Thiel is phlegmatic about his venture and points to the entrepreneurial spirit found within Texas, U.S.
“The Texas grid is the fastest evolving grid in the USA because it’s an unregulated market, so people have an incentive to do things the entrepreneurial way. This is where the thinking around the duck curve and base load consumption really started being developed. Texas is very different from, say, California, which is a regulated market that is curtailing more and more power every month.
“In California, you couldn’t do what we’re doing here.
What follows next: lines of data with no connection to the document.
TaWCN (P3m1); PET-OMAD-S (machine-learned potential); incompressibility: 341 GPa
VNbC2 (P4/mmm); PET-MAD-S 1.6 (machine-learned potential); incompressibility: 253 GPa
trigonal Mo1 Se2 Ti1 (P-3m1); PET-OMat-S (machine-learned potential); incompressibility: 131 GPa
face-centered cubic gold; r2SCAN; incompressibility: 155 GPa [lab value: bulk modulus = 180 GPa (fcc)]
rhombohedral S5 Se2 Zn7 (R3m); PET-OMat-S+D3(BJ) (machine-learned potential); incompressibility: 72 GPa
MgZnGe2O6 (R3); MACE-MPA-0 (machine-learned potential); incompressibility: 159 GPa
trigonal Ag2 Ba1 S2 (P-3m1); LDA; incompressibility: 76 GPa
rhombohedral Al2 As1 Sb1 (R3m); PET-OMat-S (machine-learned potential); incompressibility: 57 GPa
monoclinic S3 Se5 Sn4 (Cm); PET-MAD-S 1.6 (machine-learned potential); incompressibility: 42 GPa
SnGe3Si12 (R3m); PET-MAD-S 1.6 (machine-learned potential); incompressibility: 80 GPa
SnPb4Ge5 (I-4m2); SevenNet-0 (machine-learned potential); incompressibility: 42 GPa
rock-salt germanium(II) selenide; r2SCAN; incompressibility: 60 GPa [lab value: GeSe (Pnma): bulk modulus = 37.9 GPa]
monoclinic Fe1 Ru1 Se4 (P2/m); r2SCAN; incompressibility: 131 GPa
monoclinic Ge1 S1 Se1 (C2), C2 order; PET-MAD-S 1.6 (machine-learned potential); incompressibility: 23 GPa
cubic Cu2 Na1 (Fd-3m); MACE-MPA-0 (machine-learned potential); incompressibility: 56 GPa
Ta3Nb3Sn2 (R32); MACE-MPA-0 (machine-learned potential); incompressibility: 155 GPa
tetragonal Pb1 Si5 Sn2 (P-42m); r2SCAN; incompressibility: 66 GPa
Bh-ordered CoPt; EAM (force field); incompressibility: 242 GPa
GaAlNP (P3m1); LDA; incompressibility: 115 GPa
hexagonal WC (tungsten monocarbide) (P6_3mc); rev-vdW-DF2; incompressibility: 273 GPa [lab value: WC (WC-type (Bh), P-6m2): bulk modulus = 384 GPa (given as compressive modulus)]
rhombohedral Ga1 In1 S3 (R3c); PBEsol; incompressibility: 83 GPa
monoclinic Br2 Cl2 Mg1 Pb1 (Cm); PET-OMat-S+D3(BJ) (machine-learned potential); incompressibility: 18 GPa
fcc metallic silver; PBEsol; incompressibility: 119 GPa [lab value: bulk modulus = 103.6 GPa (single crystal, from (C11+2C12)/3, ultrasonic)]
trigonal Ni2 S1 Se1 (P3m1); SevenNet-0 (machine-learned potential); incompressibility: 79 GPa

Whereas in Texas, provided that you comply with CLR Curtailment Levelling Rule, which is basically a signal the operator puts out to curtail or not, provided you obey that, ERCOT will let you do what you like.”
In other words, market signals rule, the participants innovate around them and the market is largely effective in balancing the grid.
It’s very clear to Thiel that other regions that are heavily regulated don’t yet have these capabilities, but some soon will.
There’s another reason Texas developed this first and that is its size. It’s easy to forget that electricity cannot efficiently travel beyond 1,000 km, and if it does, there’s a huge amount of waste heat due to the impedance.
The state of Texas spans two time zones with 1,200 km in longitude and latitude so finding solutions like this makes a lot of sense, and goes some way to assisting the grid.
Texas has shown the energy industry that monetizing excess capacity and balancing the grid with demand response, are not opposing goals, they can in fact go hand in hand. And until storage becomes appreciably cheaper, or other technologies more feasible, this looks like a good way forwards.
In some ways, we can see domestic demand response as a prelude to creating complete local energy markets, where surpluses and deficits of power are constantly being traded by domestic, commercial and industrial users.
In this future world which is already being trialed in Indian and European power grids, there are similar benefits emerging: Lower capital expenditure, more grid stability, and more democratization.
Certainly, Texas shows the value of entrepreneurial thinking in bringing a greater sense of control to electricity users of all sizes and denominations.
Whatever the future looks like, it's clear we will probably need a lot more Texan-style thinking to get us there.